-------- Excerpted text --------

Monday, September 02, 2019

Labor Day random

* Went out this morning and  collected the soil. It was very difficult, I found out later our air quality status was "unhealthy for sensitive groups" (hello, person with asthma here). Cause was particulate matter and I don't know if that's pollen or if pollution has just got trapped under our "high pressure dome" but it was very distressing; I kept having to take a knee and at one point I wound up sitting full on the ground and wondering: at what point is it bad enough to call 911 for help? (No one would be in at my building today and the people who MIGHT be available, most of them are old enough or ill enough themselves that they wouldn't be able to help me).

A big part of the problem was that I had between 40 and 50 pounds of soil on my back after the sampling, and that just made it harder. Also, I had to climb UP a small slope (note to self: next sampling, even though it will be cooler, do the "flooded area" sample collection FIRST so you are less tired when you have to climb back up. And also carrying less stuff)

I made it, though, but with a lot of stopping to take a knee as I moved so I could catch my breath. At first I was worried - of course the whole "your dad died of congestive heart failure and could you be getting it" thing comes up every time I don't breathe as easily as I think I might BUT I did a workout yesterday and didn't notice any distress during that and I felt better later when I found out about the AQI being bad.

* Trying to decide whether to run out to the store for a "proper" onion (I have green onions, but not enough for the recipe) and bacon and make the honey-baked lentils I've been wanting to do for a while. The "activation energy" to get over for that would be: having to put "acceptable" clothes back on (I showered after getting home and just put what I had been wearing as pajamas on - and no bra, and no makeup) and get my car out and go. I still might because some real food would go down well; I have been doing all too many grab-and-go meals lately.

--------

— What to work on —
Use the Labor Day post above to answer these questions.
1. What was given as the cause of the poor air quality status?
2. How much soil was the writer carrying after the sampling?
3. Which dish is the writer thinking of making?

-------- Data provided --------

The Seebeck coefficient S is the mean entropy that a carrier takes with it, over its charge. It depends on how the time between collisions changes with energy, and not on its size, so with few carriers, all of one kind, the bands nearly settle it. Rigid bands are filled to each doping. Two simple models show how much it hangs on the scattering: one time for all carriers, and a rate in proportion to the density of states, as sound waves give. σ/τ is the conductivity for each second of that one time. A mean S is tr(σS)/tr σ, in which each direction counts by its conductivity, so off-diagonal terms can put it outside the three entries shown. The second model's rate can turn the sign of S, which is that model's doing and no prediction. Where heat excites about as many carriers as the doping gives, electrons and holes cancel in S, which then hangs on the gap and on the ratio of their times.

The Seebeck coefficient of Mg3TeI10 (S7) from its bands alone, for grains side by side. Solid lines give every carrier the same time between collisions, and dotted ones a rate of scattering in proportion to the density of states. Where the carriers are too heavy for bands, the values are only formal.

With holes, which are too heavy for band transport, so that these are formal values, BoltzTraP2's sums give the following, with S in μV/K:

| T (K) | Net doping per cm³ | Fermi level into the band (eV) | S xx | S yy | S zz | Mean S | Mean S in the second model | σ/τ (S/(m s)) |
| --- | --- | --- | --- | --- | --- | --- | --- | --- |
| 300 | 10¹⁷ | −0.202 | +906 | +853 | +853 | +870 | +794 | 6.78×10¹⁴ |
| 300 | 3×10¹⁷ | −0.174 | +812 | +759 | +759 | +776 | +700 | 2.03×10¹⁵ |
| 300 | 10¹⁸ | −0.142 | +708 | +655 | +655 | +672 | +596 | 6.77×10¹⁵ |
| 300 | 3×10¹⁸ | −0.114 | +614 | +561 | +561 | +578 | +502 | 2.03×10¹⁶ |
| 300 | 10¹⁹ | −0.083 | +510 | +457 | +457 | +474 | +399 | 6.74×10¹⁶ |
| 300 | 3×10¹⁹ | −0.054 | +415 | +363 | +364 | +380 | +306 | 2.00×10¹⁷ |
| 300 | 10²⁰ | −0.021 | +311 | +262 | +264 | +279 | +210 | 6.48×10¹⁷ |
| 300 | 3×10²⁰ | +0.012 | +215 | +174 | +178 | +189 | +132 | 1.80×10¹⁸ |
| 300 | 10²¹ | +0.059 | +101 | +86 | +100 | +93 | +64 | 4.80×10¹⁸ |
| 600 | 10¹⁷ | −0.467 | +958 | +921 | +967 | +939 | +899 | 4.22×10¹⁴ |
| 600 | 3×10¹⁷ | −0.410 | +863 | +826 | +873 | +845 | +804 | 1.27×10¹⁵ |
| 600 | 10¹⁸ | −0.348 | +759 | +722 | +769 | +741 | +700 | 4.22×10¹⁵ |
| 600 | 3×10¹⁸ | −0.291 | +665 | +628 | +674 | +646 | +606 | 1.26×10¹⁶ |
| 600 | 10¹⁹ | −0.229 | +561 | +524 | +571 | +542 | +502 | 4.21×10¹⁶ |
| 600 | 3×10¹⁹ | −0.171 | +466 | +429 | +477 | +448 | +408 | 1.26×10¹⁷ |
| 600 | 10²⁰ | −0.108 | +362 | +326 | +375 | +344 | +306 | 4.13×10¹⁷ |
| 600 | 3×10²⁰ | −0.047 | +268 | +232 | +284 | +251 | +215 | 1.19×10¹⁸ |
| 600 | 10²¹ | +0.028 | +165 | +129 | +195 | +150 | +124 | 3.45×10¹⁸ |
| 900 | 10¹⁷ | −0.748 | +991 | +952 | +1015 | +975 | +948 | 3.11×10¹⁴ |
| 900 | 3×10¹⁷ | −0.663 | +897 | +857 | +921 | +880 | +853 | 9.32×10¹⁴ |
| 900 | 10¹⁸ | −0.570 | +793 | +753 | +817 | +777 | +749 | 3.11×10¹⁵ |
| 900 | 3×10¹⁸ | −0.484 | +698 | +659 | +723 | +682 | +655 | 9.32×10¹⁵ |
| 900 | 10¹⁹ | −0.391 | +594 | +555 | +619 | +578 | +551 | 3.10×10¹⁶ |
| 900 | 3×10¹⁹ | −0.305 | +500 | +460 | +525 | +484 | +457 | 9.28×10¹⁶ |
| 900 | 10²⁰ | −0.211 | +396 | +356 | +421 | +380 | +353 | 3.06×10¹⁷ |
| 900 | 3×10²⁰ | −0.122 | +302 | +261 | +328 | +286 | +260 | 8.93×10¹⁷ |
| 900 | 10²¹ | −0.017 | +199 | +157 | +228 | +183 | +162 | 2.71×10¹⁸ |

With four different tenths of the k-points left out of the fit, the mean S at 300 K and 10¹⁹ holes per cm³ is +472.8, +474.3, +469.7 and +471.6.

With electrons, which are too heavy for band transport, so that these are formal values, BoltzTraP2's sums give the following, with S in μV/K:

| T (K) | Net doping per cm³ | Fermi level into the band (eV) | S xx | S yy | S zz | Mean S | Mean S in the second model | σ/τ (S/(m s)) |
| --- | --- | --- | --- | --- | --- | --- | --- | --- |
| 300 | 10¹⁷ | −0.202 | −831 | −842 | −835 | −835 | −790 | 9.08×10¹⁴ |
| 300 | 3×10¹⁷ | −0.173 | −736 | −747 | −740 | −741 | −696 | 2.72×10¹⁵ |
| 300 | 10¹⁸ | −0.142 | −633 | −644 | −637 | −637 | −592 | 9.07×10¹⁵ |
| 300 | 3×10¹⁸ | −0.114 | −538 | −549 | −542 | −542 | −498 | 2.72×10¹⁶ |
| 300 | 10¹⁹ | −0.082 | −434 | −446 | −439 | −439 | −394 | 9.02×10¹⁶ |
| 300 | 3×10¹⁹ | −0.053 | −340 | −351 | −345 | −345 | −300 | 2.67×10¹⁷ |
| 300 | 10²⁰ | −0.020 | −238 | −250 | −245 | −243 | −198 | 8.51×10¹⁷ |
| 300 | 3×10²⁰ | +0.015 | −148 | −160 | −159 | −153 | −109 | 2.24×10¹⁸ |
| 300 | 10²¹ | +0.065 | −64 | −65 | −60 | −64 | −33 | 5.07×10¹⁸ |
| 600 | 10¹⁷ | −0.460 | −901 | −897 | −897 | −899 | −875 | 5.01×10¹⁴ |
| 600 | 3×10¹⁷ | −0.403 | −807 | −802 | −802 | −805 | −780 | 1.50×10¹⁵ |
| 600 | 10¹⁸ | −0.341 | −703 | −699 | −698 | −701 | −677 | 5.01×10¹⁵ |
| 600 | 3×10¹⁸ | −0.284 | −608 | −604 | −604 | −606 | −582 | 1.50×10¹⁶ |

--------

— Answer section —
1. Particulate matter.
2. Between 40 and 50 pounds.
3. Honey-baked lentils.